Check out this story today.  Note that anyone trying to understand what is happening in Darfur (a popular cause for many in Hollywood) would never know from reading this that it is Islamic supremacism behind the displacement and persecution of the non-Muslim Sudanese population.   From the Hollywood-set and other humanitarians one never hears an outcry against the radical Islamists in power in the Sudan—the closest this article comes is to say the government is Arab-dominated—and the other radical Muslims trying to bring down that government.

Nairobi – The Sudanese government plans to start closing down camps for the displaced population in the war-torn region of Darfur next year, a senior official said on Wednesday.

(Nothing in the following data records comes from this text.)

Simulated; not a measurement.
{"material": "an amorphous solid of 5.0% H, 53.5% N, 41.5% Si by atoms, at 2.8 g/cm³", "nominal_atomic_percent": {"H": 5.0, "N": 53.55, "Si": 41.46}, "how_its_cells_were_made": "Learned potentials (NEPs) cooled 6 melts of about 104 atoms (starting temperature 4000 K) at 8.8 to 140 K/ps, at the stated density. Of several coolings of each, the amorphous one of lowest energy was annealed by the learned potential PET-MAD. The amorphous ones were 2 from NEP89 and 4 from the NEP fitted to PBEsol. VASP, in r²SCAN+rVV10 without spin, then relaxed each glass's atoms at 0 K. Springs hindered gas molecules from forming while it was hot. The density is an input. So fast a quench leaves far more dangling bonds than a real film has, and the composition may really crystallise or unmix.", "cell": "Number 1 of 6. One cell's values scatter about the glass's.", "atoms_in_the_cell": {"H": 5, "N": 55, "Si": 43}, "structure": {"method": "A learned potential's quench, last relaxed in r²SCAN+rVV10 by our DFT code.", "cubic_cell_side_angstrom": 10.555, "positions_angstrom": {"H": [[2.83, 9.56, 4.07], [6.89, 8.67, 8.56], [0.09, 7.84, 10.46], [6.87, 3.4, 8.51], [2.64, 7.12, 4.35]], "N": [[7.13, 0.8, 5.55], [4.17, 5.05, 4.6], [2.05, 0.73, 6.4], [5.75, 10.5, 10.36], [10.22, 0.86, 4.87], [3.53, 6.13, 2.0], [4.29, 1.46, 4.47], [8.03, 3.68, 1.46], [6.89, 5.33, 5.54], [9.2, 6.78, 2.57], [7.97, 6.15, 0.35], [2.03, 5.71, 6.4], [2.3, 8.59, 0.74], [1.58, 9.19, 8.57], [0.63, 8.14, 3.05], [0.88, 3.29, 5.6], [0.44, 2.63, 2.78], [2.83, 9.98, 3.14], [9.63, 5.03, 6.7], [8.99, 4.24, 9.2], [4.02, 8.12, 8.92], [3.62, 3.24, 6.8], [7.35, 6.07, 8.15], [4.86, 1.1, 7.17], [1.22, 5.28, 3.47], [9.8, 10.05, 9.41], [0.04, 4.72, 0.69], [10.06, 1.7, 7.61], [9.21, 7.16, 5.18], [6.51, 3.19, 3.86], [9.84, 7.35, 8.11], [4.6, 5.91, 7.42], [6.28, 5.84, 2.64], [4.14, 2.12, 9.6], [2.17, 3.48, 0.53], [9.08, 9.72, 6.66], [6.06, 3.65, 7.94], [3.24, 8.54, 6.33], [8.58, 9.51, 3.77], [2.51, 6.04, 9.92], [7.44, 0.67, 8.36], [0.96, 3.99, 8.48], [9.16, 4.23, 4.09], [8.48, 1.41, 3.03], [6.0, 9.11, 6.99], [5.33, 6.18, 10.3], [5.0, 3.82, 1.12], [7.09, 8.54, 1.73], [3.72, 1.24, 1.38], [8.06, 0.15, 0.69], [0.22, 0.04, 1.8], [5.94, 0.31, 3.04], [10.31, 2.05, 10.48], [0.82, 8.47, 6.04], [7.17, 8.32, 9.49]], "Si": [[8.84, 4.67, 0.33], [6.51, 2.78, 1.09], [9.8, 0.4, 0.34], [4.61, 8.38, 7.32], [6.07, 1.52, 4.32], [2.93, 5.67, 3.54], [5.07, 5.51, 1.36], [8.67, 0.04, 5.15], [3.59, 4.88, 6.3], [0.41, 6.48, 2.29], [10.18, 1.12, 3.14], [8.68, 5.45, 5.29], [1.49, 4.66, 10.01], [6.93, 9.33, 0.23], [9.07, 0.26, 8.02], [2.09, 7.35, 5.83], [9.53, 8.06, 3.69], [0.53, 1.65, 6.14], [4.05, 6.44, 9.16], [3.73, 2.79, 0.6], [4.72, 2.59, 8.04], [2.29, 6.86, 0.95], [6.98, 1.19, 10.05], [1.9, 9.58, 6.89], [3.61, 1.57, 6.05], [4.16, 0.51, 10.36], [0.32, 3.87, 4.01], [7.61, 6.87, 1.91], [6.91, 6.67, 9.7], [10.14, 2.9, 8.9], [6.26, 5.2, 7.2], [0.6, 3.07, 1.13], [1.49, 9.38, 2.17], [7.52, 10.31, 2.53], [6.35, 0.2, 7.03], [5.95, 4.85, 4.12], [9.75, 8.11, 6.52], [0.03, 8.54, 9.17], [2.88, 9.2, 9.74], [0.75, 4.54, 6.82], [9.03, 5.71, 8.16], [8.1, 3.13, 3.1], [4.16, 0.55, 2.93]]}}, "density": {"method": "It's an input.", "g_per_cm3": 2.8}, "pressure": {"method": "The static pressure at that density, in r²SCAN+rVV10 by our DFT code.", "known_error": "It was within 1.5 GPa of VASP's in 19 films. It depends on the quench, and isn't a prediction of a deposited film's stress.", "gpa": -7.9}, "thermal_conductivity": {"method": "Calculated by the harmonic theory of Allen and Feldman, in r²SCAN+rVV10 without spin, by our plane-wave PAW DFT code. That relaxed the cell's atoms again at its volume, to 0.003 eV/Å, and found its force constants by perturbation theory, at 500 eV and the k-point (¼, ¼, ¼). They were interpolated to 4×4×4 wavevectors, with the long-ranged forces of the Born charges. A mode's diffusivity sums its couplings to the others by the heat flux, and we gave that sum's delta function a Gaussian's standard deviation of 1.8 meV, which is four spacings of the lower half of the modes. The modes have Bose–Einstein statistics, and the structure is frozen at every temperature. Anharmonicity, the long free paths of sound waves, any electrons' heat and a film's interfaces are left out.", "known_error": "It failed its check, and can read far too low. For 17 films of silicon nitride, silicon and carbon at room temperature, it gave a median 0.7 of the measured value, and 0.4 to 1.0 for eight in ten. It told them apart no better than one constant does. Hydrogenated silicon came out at a third of the measured value, and a bulk diamond-like carbon at under a tenth. Three carbon films read 0.8 to 1.5 at room temperature, and 0.4 to 0.9 at 100 K.", "cautions": ["Some of these results are doubtful; see the notes after them."], "at_300_k_w_per_m_k": 1.38, "along_x_y_and_z_at_300_k_w_per_m_k": [1.37, 1.34, 1.42], "by_temperature_w_per_m_k": {"100 K": 0.495, "150 K": 0.81, "200 K": 1.05, "250 K": 1.24, "300 K": 1.38, "400 K": 1.56, "500 K": 1.66, "600 K": 1.73}, "notes_on_the_results": {"cautions": ["In this cell, halving or doubling the Gaussian changes the value at 100 K by 19%."]}}, "dielectric_response": {"method": "Perturbation theory in r²SCAN+rVV10 by our DFT code, on a shifted 2×2×2 mesh, with the ions' part from the harmonic modes at Γ. One soft mode can dominate that part in a cell.", "known_error": "These weren't checked against measurements, and defect levels in a quenched cell's gap can inflate them. In 16 cells the electronic constant was a median 7% above that of a method in VASP, and the static one 11%.", "electronic_dielectric_constant": 4.57, "static_dielectric_constant": 9.47, "mean_born_charges_e": {"H": 0.01, "N": -2.51, "Si": 3.21}}, "run_times": ["r²SCAN+rVV10 relaxation, perturbation theory with a field and Allen–Feldman sums in our DFT code (103 atoms): 756 s on 16 vCPUs (AMD EPYC)."]}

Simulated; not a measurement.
{"material": "amorphous In₅₁Ga₃₂Al₁₇ oxide", "nominal_atomic_percent": {"Al": 6.8, "Ga": 12.8, "In": 20.4, "O": 60.0}, "how_its_cells_were_made": "The learned potential PET-MAD-S 1.6 cooled 6 melts of about 100 atoms (starting temperature 3200 to 3600 K) at 71 to 79 K/ps, with its pressure corrected to DFT's, to 45% of their starting temperature, and then to 300 K in a few ps. VASP, in r²SCAN+rVV10 without spin, then relaxed each glass's atoms and volume at 0 K. Springs kept the hot anions from pairing. So fast a quench leaves more disorder than a real glass has, and the composition may really crystallise or unmix.", "cell": "Number 2 of 5. One cell's values scatter about the glass's.", "atoms_in_the_cell": {"Al": 6, "Ga": 13, "In": 21, "O": 60}, "structure": {"method": "A learned potential's quench, last relaxed in r²SCAN+rVV10 by our DFT code.", "cubic_cell_side_angstrom": 10.767, "positions_angstrom": {"Al": [[9.99, 10.65, 7.76], [10.4, 9.67, 10.31], [1.94, 1.62, 3.63], [2.26, 10.48, 1.2], [6.37, 8.09, 4.59], [2.05, 4.37, 3.42]], "Ga": [[6.27, 5.33, 10.13], [1.2, 9.46, 5.75], [10.27, 9.4, 2.59], [3.96, 2.8, 5.5], [9.45, 5.13, 6.28], [7.61, 2.59, 0.87], [10.14, 3.57, 2.63], [3.33, 3.44, 0.49], [3.52, 7.26, 4.93], [4.92, 2.65, 8.55], [5.11, 1.74, 2.41], [0.71, 2.42, 6.18], [1.0, 3.95, 8.56]], "In": [[6.07, 5.3, 6.23], [2.19, 0.58, 8.72], [5.18, 5.27, 2.84], [4.36, 7.81, 0.52], [9.2, 5.15, 10.47], [8.44, 2.85, 8.08], [8.49, 6.48, 2.88], [7.37, 10.01, 1.92], [1.06, 7.34, 0.81], [5.4, 8.01, 7.63], [7.3, 3.29, 4.34], [7.71, 8.57, 9.8], [4.14, 10.49, 4.34], [3.79, 5.53, 8.36], [6.21, 0.37, 6.72], [0.52, 7.16, 8.41], [9.04, 7.97, 6.48], [0.57, 6.89, 4.2], [0.25, 2.11, 0.05], [5.21, 0.13, 10.49], [9.24, 0.84, 4.85]], "O": [[9.43, 9.07, 8.63], [2.79, 7.35, 1.78], [4.99, 7.25, 3.83], [4.07, 7.48, 9.2], [5.41, 5.96, 0.88], [10.35, 0.5, 9.48], [7.22, 1.37, 5.19], [4.31, 1.9, 0.79], [2.15, 3.19, 4.88], [7.72, 6.57, 10.3], [9.72, 1.55, 7.01], [9.41, 6.4, 4.92], [8.89, 4.81, 1.75], [0.77, 1.01, 4.93], [10.27, 7.52, 2.31], [6.39, 9.65, 8.36], [7.86, 4.14, 6.44], [3.59, 9.76, 0.36], [5.66, 9.44, 5.49], [9.35, 2.93, 4.18], [7.03, 5.39, 3.89], [6.15, 9.02, 0.39], [6.6, 1.93, 8.16], [6.49, 3.0, 2.35], [0.99, 10.35, 7.35], [2.42, 0.04, 2.91], [0.19, 6.09, 10.26], [4.53, 4.02, 9.84], [0.45, 5.03, 3.13], [3.82, 1.9, 3.71], [2.94, 8.98, 5.27], [10.04, 3.52, 9.3], [5.98, 5.79, 8.33], [5.57, 10.75, 2.79], [0.61, 9.8, 1.17], [9.39, 6.3, 7.74], [1.0, 8.61, 9.8], [1.91, 0.94, 10.74], [0.56, 7.78, 6.39], [9.06, 10.69, 2.99], [1.7, 2.38, 7.77], [9.41, 2.38, 1.27], [4.22, 0.96, 8.84], [7.44, 3.8, 10.19], [2.42, 5.94, 4.38], [0.37, 9.02, 4.18], [0.06, 4.06, 6.69], [5.2, 4.01, 4.75], [7.53, 8.31, 3.3], [1.14, 2.69, 2.46], [4.35, 3.72, 7.16], [9.12, 10.0, 6.25], [1.81, 5.52, 8.12], [4.28, 1.04, 6.08], [1.73, 3.61, 10.36], [6.99, 7.32, 6.11], [4.31, 6.62, 6.48], [3.39, 4.3, 2.2], [7.02, 0.89, 0.48], [8.96, 9.29, 0.54]]}}, "density": {"method": "The volume that VASP's r²SCAN+rVV10 gave after the learned potential's quench.", "known_error": "It was 4% from the measured density (root mean square) in 45 oxide glasses and dense films.", "g_per_cm3": 5.91}, "thermal_conductivity": {"method": "Calculated by the harmonic theory of Allen and Feldman, in r²SCAN+rVV10 without spin, by our plane-wave PAW DFT code. That relaxed the cell's atoms again at its volume, to 0.003 eV/Å, and found its force constants by perturbation theory, at 500 eV and Γ. They were interpolated to 4×4×4 wavevectors, with the long-ranged forces of the Born charges. A mode's diffusivity sums its couplings to the others by the heat flux, and we gave that sum's delta function a Gaussian's standard deviation of 1.1 meV, which is four spacings of the lower half of the modes. The modes have Bose–Einstein statistics, and the structure is frozen at every temperature. Anharmonicity, the long free paths of sound waves, any electrons' heat and a film's interfaces are left out.", "known_error": "It usually reads low, and it failed its check on films. For about 55 bulk oxide glasses at room temperature, it gave a median 0.8 of the measured value, and 0.65 to 1.1 for eight in ten. About a quarter of those were measured as diffusivities, which we multiplied by our own heat capacities. For 19 oxide and nitride films the median was 0.8 too, but that range was 0.5 to 1.6, and it predicted the changes between one laboratory's films no better than assuming none. In–Zn and In–Ga–Zn oxides read 0.45 to 0.75, and no oxide of Hf or Zr could be checked. Other temperatures are nearly unchecked, and the cold values can be much lower still, as Si₃N₄'s was at 100 K.", "at_300_k_w_per_m_k": 0.772, "along_x_y_and_z_at_300_k_w_per_m_k": [0.754, 0.783, 0.781], "by_temperature_w_per_m_k": {"100 K": 0.427, "150 K": 0.566, "200 K": 0.66, "250 K": 0.726, "300 K": 0.772, "400 K": 0.829, "500 K": 0.86, "600 K": 0.879}}, "dielectric_response": {"method": "Perturbation theory in r²SCAN+rVV10 by our DFT code, on a shifted 2×2×2 mesh, with the ions' part from the harmonic modes at Γ. One soft mode can dominate that part in a cell.", "known_error": "These weren't themselves checked against measurements. In 356 oxide cells both constants were a median 2% above those of a method in VASP, whose static constant erred by about 25% against measured oxides. That one was 1.6 to 1.8 times too high for five of nine films with much La or Zr, and only 0.4 to 0.6 of the four highest measured constants, those of Nb₂O₅, SrTa₂O₆, LaLuO₃ and a bismuth borate.", "electronic_dielectric_constant": 3.96, "static_dielectric_constant": 14.2, "mean_born_charges_e": {"Al": 2.82, "Ga": 2.97, "In": 3.22, "O": -2.05}}, "notes_on_the_results": {"remarks": ["One melt gave no relaxation. The relaxation stalled."]}, "run_times": ["r²SCAN+rVV10 relaxation, perturbation theory with a field and Allen–Feldman sums in our DFT code (100 atoms): 625 s on 16 vCPUs (AMD EPYC)."]}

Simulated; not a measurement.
{"formula": "Na2CuScF7", "space_group": "Pnma", "property": "effective masses", "method": {"name": "r²SCAN without spin–orbit coupling or phonons, as the bare bands' conductivity masses, averaged over each edge's carriers at 300 K", "program": "The DFT code and BoltzTraP2 26.3.1"}, "notes": ["A carrier's mass is the harmonic mean over directions.", "The distance to the next band is the least at one k-point, among the states within 0.1 eV of the edge.", "The moments are held in their order, which a real crystal may have lost at 300 K. Another order, even of nearly the same energy, can halve or double a heavy mass.", "Values are capped at 50 mₑ. A heavier mass is only rough, and the interpolation's noise can make it far too light.", "Coordinates of k are in the reciprocal axes of the conventional cell.", "The remaining notes are on the crystal's structure and ground state.", "r²SCAN can choose the wrong magnetic order, or give one to a crystal that really has none."], "caution": "Some of these results are doubtful; see the notes after them.", "structure": {"cell": {"a": 10.191, "b": 7.183, "c": 7.534}, "sites": [["Na", "4a", 0, 0, 0], ["Na", "4c", 0.2396, 0.25, 0.28], ["Cu", "4b", 0, 0, 0.5], ["Sc", "4c", 0.2226, 0.25, 0.7541], ["F", "4c", 0.0794, 0.25, 0.5128], ["F", "4c", 0.1439, 0.25, 0.0049], ["F", "4c", 0.344, 0.25, 0.5456], ["F", "8d", 0.1247, 0.0003, 0.7379], ["F", "8d", 0.1395, 0.5578, 0.3475]], "relaxed_in": "r²SCAN", "starting_structure": "a measured one from the Crystallography Open Database"}, "values": {"electron_mass_mₑ": 34, "electron_masses_by_direction_mₑ": {"along a": 22, "along c": 35, "along b": "over 50"}, "electron_density_of_states_mass_mₑ": 15, "effective_density_of_conduction_states_at_300_K_per_cm3": 1.4e+21, "conduction_bottom_at": "zone-boundary point k = (0, 0.5, 0)", "distance_to_the_next_conduction_band_of_its_spin_eV": 0.0, "hole_mass_mₑ": 23, "hole_masses_by_direction_mₑ": {"along b": 9.7, "along a": "over 50", "along c": "over 50"}, "hole_density_of_states_mass_mₑ": 14, "effective_density_of_valence_states_at_300_K_per_cm3": 1.3e+21, "valence_top_at": "Γ", "distance_to_the_next_valence_band_of_its_spin_eV": 0.0}, "ground_state": {"method": "r²SCAN", "program": "dft", "energy_above_hull_meV_per_atom": 13, "magnetic_order": "antiferromagnetic"}, "notes_on_the_results": {"notes": ["Electrons, whose edge lies at the zone-boundary point k = (0, 0.5, 0): 21.9 mₑ along a, 35.0 along c and 70 along b, with a harmonic mean of 33.8. Their density-of-states mass, with all bands and valleys, is 14.9 mₑ. At the edge's own wavevector, the next band of its spin lies 0.08 eV higher. Among the states within 0.1 eV of the edge, that vertical distance falls to zero.", "Holes, whose edge lies at Γ: 9.65 mₑ along b, 56 along a and 97 along c, with a harmonic mean of 22.7. Their density-of-states mass, with all bands and valleys, is 13.9 mₑ. At the edge's own wavevector, the next band of its spin lies 0.05 eV lower. Among the states within 0.1 eV of the edge, that vertical distance falls to zero.", "HSE06 puts the conduction bottom at Γ, so the electrons' masses may differ from these.", "The gap of these bands, 1.36 eV, is well under HSE06's, 4.71, but HSE06 can overstate the gaps of such compounds, so either may be the nearer.", "The remaining notes are on the crystal's structure and ground state.", "The crystal's relaxation moved far from the starting structure.", "Its volume ends 6% smaller than in the measured structure from which it began, which is beyond the usual error.", "Without a U, the gap in r²SCAN of a compound with moments on an open d shell can be several times too narrow."], "on_the_method": {"known_error": "We have no test on magnets or on bands as narrow as its electrons' and holes', whose masses depend strongly on the functional, and whose real carriers often hop as small polarons."}}, "run_times": {"this_property": ["r²SCAN single point with band energies, 6 runs (44 atoms, 72 k-points, spin-polarised): from 52 s (bands at 33 k-points) to 2.3 min (bands at 160 k-points) on 16 vCPUs (AMD EPYC), summing to 11 min.", "BoltzTraP2, band interpolation and Boltzmann transport (44 atoms, 8 bands, 144 irreducible k-points): 3 s on 4 vCPUs (AMD EPYC).", "Together these used 3.0 vCPU-hours."]}}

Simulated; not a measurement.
{"formula": "HfPdAu6", "space_group": "C2/m", "property": "optical response and colour of a metal", "method": {"name": "r²SCAN", "program": "dft", "known_error": "In our tests on 21 metals, its reflectance near 633 nm missed the measured one by 4 percentage points in the median, but by 19 to 28 in copper, TiN and AuAl₂, and in an earlier test by 38 in VN."}, "notes": ["The spectrum is that of independent particles, without local fields or spin–orbit coupling. The free electrons' damping isn't calculated, but taken as 0.1 eV. The transitions between bands are smeared by 0.1 eV, and their lifetimes, which would smooth peaks and dips, are left out.", "A reflectance is a flat surface's at normal incidence, and the colour is that of its mirror reflection in daylight. They and ε are means over polarisations. The film is free-standing and has that mean ε, and the sunlight is AM1.5G. The sphere is far smaller than the wavelength, and a value for a range is a mean over photon energy.", "r²SCAN puts the filled d bands of Au too high, so any transitions from them begin too low, in a true metal by some tenths of an eV.", "The lowest plasmon is taken as the first energy at which ε₁ rises through zero with an ε₂ under 2, or under 5 if that zero is sharp."], "structure": {"cell": {"a": 9.087, "b": 4.139, "c": 8.402, "beta": 118.11}, "sites": [["Hf", "2a", 0, 0, 0], ["Pd", "2c", 0, 0, 0.5], ["Au", "4i", 0.2478, 0, 0.375], ["Au", "4i", 0.2489, 0, 0.8726], ["Au", "4i", 0.499, 0, 0.7506]], "relaxed_in": "r²SCAN", "starting_structure": "a calculated one from the Alexandria database"}, "values": {"unscreened_plasma_energy_of_free_electrons_eV": 4.76, "least_unscreened_plasma_energy_over_polarisations_eV": 4.31, "polarisation_of_plasmon_and_onset": "in the direction in which the crystal conducts best", "lowest_plasmon_eV": null, "interband_onset_eV": null, "reflectance_percent": {"450 nm": 52, "550 nm": 51, "633 nm": 51, "650 nm": 52}, "permittivity_at_633_nm": {"ε1": 1.2, "ε2": 17}, "interband_ε2": {"0.5 eV": 68, "0.75 eV": 56, "1 eV": 30, "1.25 eV": 23, "1.5 eV": 22, "2 eV": 17, "3 eV": 16, "5 eV": 7.4}, "colour_CIELAB": {"L*": 77, "a*": 1, "b*": -1, "C*": 1}, "sunlight_absorbed_by_an_opaque_piece_percent": 41, "daylight_through_a_10_nm_film_percent": 25, "width_of_hyperbolic_range_eV": 0.0, "absorption_of_a_small_sphere_in_water_um2_per_um3": {"400 to 700 nm": 15, "700 to 1350 nm": 6.0}, "mean_interband_ε2_from_800_to_2500_nm": 38}, "ground_state": {"method": "r²SCAN", "program": "dft", "energy_above_hull_meV_per_atom": 44, "magnetic_order": "none"}, "notes_on_the_results": {"notes": ["The free electrons' plasma energy is 4.76 eV (5.2 at 4° from a, 4.7 along b and 4.3 nearly perpendicular to the ab plane). The plasmon is given for light polarised in the direction in which the crystal conducts best. That polarisation's ε₁ first rises through zero at 1.64 eV, but with an ε₂ of 15 that is too damped to count as a plasmon. That polarisation has no plasmon up to 24 eV.", "For light polarised in the direction in which the crystal conducts best, the ε₂ of the transitions between bands is already over 1 at 0.3 eV, the lowest energy that is looked at, so no onset is given.", "At 633 nm, by axis, ε is −5.2 + 15i along b, 2.9 + 18i along c and 5.9 + 18i perpendicular to the bc plane. Depending on the polarisation, the reflectance runs from 47 to 57%, a contrast of 10 points.", "The absorption of a small sphere of it in water has no strong, clear peak between 0.5 and 5 eV, but rises to 68 μm² per μm³ by 5 eV. The sphere's plasmon needs ε₁ near −3.5 and a small ε₂.", "From 1.64 eV to 2.39 eV, ε₁ is negative for one polarisation and positive for another, and that is the widest of several such stretches. But to count as hyperbolic it has to be larger in size than ε₂ in both, and no such range is 0.05 eV wide. Within that stretch it comes nearest at 1.96 eV, where ε is −5.2 + 15i along b and 5.9 + 18i perpendicular to the bc plane."]}, "run_times": {"this_property": ["r²SCAN single point with independent-particle optics (8 atoms, 480 k-points, 240-point k-mesh for the optics, 133 bands, k·p interpolation between the k-points): 3.5 min on 4 vCPUs (Intel Xeon)."]}}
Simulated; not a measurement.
{"formula": "InGaP2", "space_group": "P-4m2", "property": "phonon-limited carrier mobility", "of": {"carriers": "electrons"}, "method": {"name": "Iterated Boltzmann equation with all phonons and electron–phonon matrix elements in PBEsol at the structure given, dipoles and quadrupoles included, on bands that our own script fitted to HSE06's, without spin–orbit coupling", "program": "ABINIT 10.8.3, and our DFT code for HSE06's bands", "known_error": "It leaves out defects, dopants and two-phonon scattering, and in our tests on ten mobilities it gave 0.7 to 3.2 times the measured value, and typically 1.7 times."}, "notes": ["The mobility is the ordered model's. Order can split the bands' edges, and scattering by disorder is left out, so the disordered alloy's may be several times lower.", "The conductivity mass is the harmonic mean over three axes.", "Values without an axis are means over directions.", "The acoustic phonons' share is that of the resistivity's mean over directions, on the coarser mesh of wavevectors.", "The remaining notes are on the crystal's structure and ground state.", "The gap in r²SCAN is typically 20 to 30% too narrow, by our tests."], "caution": "Some of these results are doubtful; see the notes after them.", "values": {"drift_mobility_300K_cm2_per_V_s": 2900, "drift_mobility_by_axis_300K_cm2_per_V_s": {"a": 3000, "c": 2700}, "weighted_mobility_300K_cm2_per_V_s": 120, "diffusion_coefficient_300K_cm2_per_s": 75, "momentum_relaxation_time_300K_fs": 210, "acoustic_branches_share_of_resistance_to_nearest_5_percent": 5, "conductivity_mass_300K_in_electron_masses": 0.13, "conductivity_mass_by_axis_300K_in_electron_masses": {"a": 0.12, "c": 0.14}, "density_of_states_mass_of_all_valleys_300K_in_electron_masses": 0.12, "effective_density_of_states_300K_1e19_per_cm3": 0.1, "modelled_seebeck_coefficient_at_1e18_per_cm3_300K_microvolt_per_K": -180, "modelled_highest_power_factor_300K_microwatt_per_cm_K2": 13, "electronic_permittivity": 9.2, "static_permittivity": 11.8, "highest_phonon_energy_meV": 45}, "structure": {"cell": {"a": 4.002, "c": 5.718}, "sites": [["In", "1a", 0, 0, 0], ["Ga", "1c", 0.5, 0.5, 0.5], ["P", "2g", 0, 0.5, 0.2714]], "relaxed_in": "r²SCAN", "starting_structure": "an ordered model of a disordered alloy, made by putting other elements into a structure from the Materials Project or the Crystallography Open Database and relaxing it with the learned potential PET-OMat"}, "ground_state": {"method": "r²SCAN", "program": "our DFT code", "energy_above_hull_meV_per_atom": 29, "magnetic_order": "none"}, "notes_on_the_results": {"notes": ["The electrons lie in one valley at Γ. The band's next minimum is 0.20 eV further from the gap, in two valleys at R.", "The permittivities are PBEsol's, with its gap widened by 0.92 eV, as much as HSE06 widens it between PBEsol's edges. 1/ε∞ − 1/ε₀, together with the polar phonons' energy, sets how strongly those of long wavelength scatter. At shorter wavelengths the scattering keeps more of PBEsol's own screening.", "The Seebeck coefficient and the power factor are from a model with these carriers alone, in which the conductivity is a power of the energy, fitted to the Boltzmann equation's solution. The power factor is the highest within the doping that the model covers, at about 10¹⁸ per cm³. The model leaves out scattering by dopants, screening by their carriers, and phonon drag. In our tests on 19 samples of seven crystals, within the doping that it covers, the model gave 0.3 to 1.4 times the measured Seebeck coefficients, and typically 0.8 times. It gave 1.2 to 6 times four measured power factors.", "With PBEsol's own bands (conductivity mass 0.088 mₑ) and electronic permittivity (11.2), the mobility would be about 2.3 times as high. With a third as many wavevectors for the carriers, the mobility is 5% higher. That is for the mean. The coarser mesh gives 3,100 in the basal plane and 2,900 along c.", "PBEsol's direct gap at the edge is only 0.83 eV, so it mixes the valence and conduction states too much, which tends to make the mobility too high.", "The remaining notes are on the crystal's structure and ground state.", "Another structure of this formula, one from Alexandria in space group I-42d, lies 17 meV per atom below the crystal."]}, "run_times": {"this_property": ["ABINIT, PBEsol search for band valleys with its ground state (4 atoms): 1.8 min on 32 vCPUs (Intel Xeon).", "ABINIT, PBEsol DFPT electron–phonon coupling with its ground state and iterative Boltzmann mobilities (4 atoms, 48-point q-mesh, k-meshes up to 122×122×78 near the band edge): 36 min on 60 vCPUs (AMD EPYC)."]}}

Some 20 000 housing units are being constructed to accommodate the homeless in the towns of El-Fasher, El-Geneina and Nyala, Humanitarian Aid Commissioner Hasabu Abdel-Rahman told the UN-sponsored Miraya FM radio.

He said the displaced people will have the choice of returning to their village if they do not want to move to the new housing complexes.

Darfur rebel groups criticised the move, calling it a cover by the government to commit further crimes against the Darfur people.

A large segment of the population lives in camps while the Islamic government fights with other rebels, who also are Muslims.

Some 2.5 million people are living in refugee camps in Darfur.

The UN says up to 300 000 people have died and 2.7 million fled their homes since ethnic minority rebels in the region first rose up against the Arab-dominated government in Khartoum in February 2003.

If the camps are closed, will we see a new flood of Sudanese refugees to the US in some sort of emergency action by the State Department?

There have been many positive stories in the news about Sudanese refugees faring well in the US, and others (that didn’t make the mainstream news) not doing well.  See some previous posts on Sudanese refugees in the US in that latter group, here, here and here.